Having pizza with a best friend yesterday, BBC News was playing on the flat screen. Like the tsunami, earth quakes of Pakistan and Gujarat, hurricane Katrina…all worse than a film. Ashamedly, I was glad that my back was to the screen. I looked at the plate in front of me, the scenes of people and normality around me and outside the window, and muttered Alhamdulillah under my breath, feeling it in my heart. God tests those whom he loves, and does not burden a soul with more than it can bear. And that why I’m the princess I am. Quite sad isn’t it. Quite a blessing.

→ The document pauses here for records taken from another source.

Co6BGa2 [P-62m], ISPIN = 1; MS-B86bl; calculated band gap: 0.00 eV
Cr2Pt9Cu [I4/mmm], I4/mmm ordered phase, 67% dissimilar pairs; r2SCAN (remark: doubtful: it includes the strain energy of another functional's geometry); energy per atom referenced to the P4/mmm atomic arrangement: 3.320 meV per atom
α-quartz silicon(IV) oxide; PBEsol; volume per atom: 12.9 Å3/atom; vs experimental value: volume = 12.56 Å³/atom (diffraction)
La4Zn3 [R-3]; PET-OMAD-S (machine-learned potential); elastic tensor component C44: 4.65 GPa; ν_VRH: 0.420; isotropic aggregate VP: 2.911 km/s; transverse acoustic velocity vT in polycrystalline form: 1.083 km/s; Debye temperature ΘD from the average sound velocity: 124.5 K
WPt4 [I4/m]; LDA; near-Fermi-level density of states (DOS, window half-width ≈ 0.2 eV): 0.844 states/eV per atom
KTlGe2H6 [Pm]; LDA; ΔEf: -0.09 eV atom⁻¹
HfZrMoS6 [P-31m]; rev-vdW-DF2; volume per atom: 20.4 Å3/atom
CH7N7O4 [Pc], +1.5% (001) biaxial strain, out-of-plane dimension fixed; B3LYP; calculated band gap: 4.23 eV
Sr4Pd3Au5Sn2Ge6 [Fmm2]; r2SCAN; lattice parameter a: 8.944 Å; b-axis length: 8.965 Å; cell parameter along the c axis: 21.65 Å; crystallographic density Dx: 8.909 g/cm^3; mean nearest-neighbour (NN) spacing: 2.733 Å
Tl4CdHgSi2S8 [P-42m]; MVS (remark: doubtful); optical constant k at λ = 589 nm: 0.028
Pb2ZrTaO6 [Fm-3m]; PBEsol; ν_VRH: 0.393; isotropic aggregate VP: 5.049 km/s; transverse acoustic velocity vT in polycrystalline form: 2.123 km/s; Debye temperature ΘD from the average sound velocity: 298.6 K
CaCdOS [P6_3mc], +0.5% uniaxial deformation along [0001]; r2SCAN; harmonic mean of the directional hole effective masses: 0.567 m_0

When my best friend said to me yesterday, this is sad, but people die every day, in wars, in conflicts, thought hunger and famine, and nobody gives a damn. My response was that this was a natural disaster, a case of the earth and its inhabitants, and nobody has any control over this. It’s also indiscriminate; if you are in the wrong place, or country or city, at the wrong time, it really doesn’t matter how rich you are, or how much education you have, or status, or fame, or power. And consider the sheer scale of the effect, hundreds and thousands in an instant. Yes of course humans can cause the same level of destruction, and often have, but not often in one fell sweep. And in a human conflict, there will be two sides of the story (apart from maybe Palestine and some others!) and truth itself gets lost. And its continuous, what humans do, the pain and suffering they cause to other humans and the environment around them.

How can news teams reach an area but aid cant? And the same goes for human conflicts. Reports on Haiti are playing on the news right now. It can be so hard to understand.

I’m not one of those who believes that God did this because he was angry with the inhabitants of an area. It doesn’t quite convince me. Maybe it’s a reminder. Maybe it’s a test. Not just for those directly affected, but for the rest of the world. Maybe it’s something for us to question and ponder, but maybe never truly understand. We can’t even comprehend the sheer scale of it all.